The documentary illustrates several systemic problems in AI and facial recognition technology:

  1. The most punitive applications of surveillance are tested on marginalized communities first before being applied to society at large.
  2. The algorithms that control the technology have the bias of their creators, most of whom are white men, which results in the historical inequities of race and gender being programmed into them.
  3. The corporations and governments that primarily own the technology use it in ways that are at odds with the public good.
As Buolamwini puts it in the film, “Algorithmic justice—making sure there’s oversight in the age of automation—is one of the largest civil rights concerns we have.”
Coded Bias director Kantayya Shalini. Courtesy of HotDocs.

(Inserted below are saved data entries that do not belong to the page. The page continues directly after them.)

# Approximate values from a learned model for known or invented materials

C<sub>4</sub>H<sub>7</sub>O<sub>2</sub>N (P2<sub>1</sub>, #4)
functional: ML-r²SCAN
ion-clamped dielectric constant (r²SCAN): 2.45

(Sn,Eu)O<sub>x</sub>-inserted amorphous SiO<sub>2</sub>/HfO<sub>2</sub> (inserted cations: 75% Sn, 25% Eu)
functional: ML-r²SCAN
remark: a learned potential made the glass; this method failed a lab check; the HfO2 is largely crystalline
threshold voltage shift: -0.118 V

Cd2TiTe4 (I-4), neutral Te vacancy, Te-rich
functional: ML-r²SCAN
formation enthalpy: 2.40 eV

Cu<sub>8</sub>Bi<sub>3</sub>ClO<sub>13</sub> (Pmn2<sub>1</sub>, #31)
functional: ML-HSE06
estimated bandgap energy: 1.69 eV

FrInSb4 (C2)
functional: ML-r2SCAN+rVV10
estimated bandgap energy: 1.03 eV

ZnS (001)/HfC interface
functional: ML-r²SCAN
interface energy E<sub>int</sub>: 0.12 J m⁻²

Zn<sub>x</sub>Cd<sub>1−x</sub>Te (x = 0.9375)/Al<sub>0.9375</sub>Ga<sub>0.0625</sub>As<sub>0.1875</sub>Sb<sub>0.8125</sub> heterojunction on a (110) InP substrate
functional: ML-HSE06 with spin–orbit coupling
remark: this method failed a lab check
CBM of Al<sub>0.9375</sub>Ga<sub>0.0625</sub>As<sub>0.1875</sub>Sb<sub>0.8125</sub> relative to Zn<sub>0.9375</sub>Cd<sub>0.0625</sub>Te: -0.43 eV

a-TiSrSiO<sub>x</sub> (Ti:Sr:Si = 63:22:15)
functional: ML-HSE06
remark: a learned potential made the glass
estimated band gap (tail states included): 4.28 eV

“Algorithms are really defining who gets hired, who gets healthcare, and who gets undue police scrutiny,” said Coded Bias director Shalini Kantayya. “And what I learned through Joy was that we are outsourcing our decision-making to these machines, these same systems that have not been vetted for racial bias or for gender bias. And this causes unintended harm.”

“The point of the film is not only to question the bias embedded in the AI technologies, but it is also to question the technologies themselves,” said Ms. Kantayya. “I think we need more people in the room, and we need more humanity to govern these systems. But we also need to look at whether a technological solution is always the best one. Sometimes the best solution is a human one.”

 

The documentary draws a vivid comparison between China and the United States regarding the use of facial recognition. In China, according to Meredith Broussard, author of Artificial Unintelligence, the surveillance is used to bolster totalitarian control by the Chinese Communist Party over its population. In contrast, the major tech corporations in the United States use it for commercial purposes by exploiting people’s personal information for greater profits.

 

Although the Chinese version of surveillance seems more ubiquitous and repressive, the model in the United States empowers private companies to use personal data to determine which individuals have access to which services. This results in individuals with certain profiles being blocked from obtaining services based on predictive modeling.
CATHY O´NEIL

Cathy O’Neil, a former Wall Street Investment Analyst turned whistleblower who authored the book Weapons of Math Destruction, calls for an ‘FDA for algorithms’ to provide oversight and accountability in the deployment of AI.

 

However, the picture the documentary paints of AI’s nefarious applications is not all doom and gloom. It concludes on a hopeful note, documenting Ms. Buolamwini’s fight for algorithmic justice as she takes it to the national stage, publishing a widely-cited paper exposing the biases in Amazon’s facial recognition software. Joy testifies before Congress on the subject, leading to several cities banning facial recognition technology and federal legislation being introduced to curb the technology’s use; even Amazon puts a temporary ban on the commercial deployment of its technology, which remains in place today.

 

Coded Bias documents a nascent technological system where ubiquitous data collection, largely hidden from public view, is shaping our daily lives, especially the opportunities that are available to us. It also documents the whistleblowers who are fighting to ensure that the system is fair and ethical; that it does not reproduce the injustices that have plagued society for so long. As Ms. Kantayya put it: “I think I make films because they remind me that everyday people can change the world.” And at the end of the day, this is a film about everyday people fighting for justice.
Coded Bias premiers Monday, March 22, 2021, at 10 pm ET on PBS and the PBS Video App.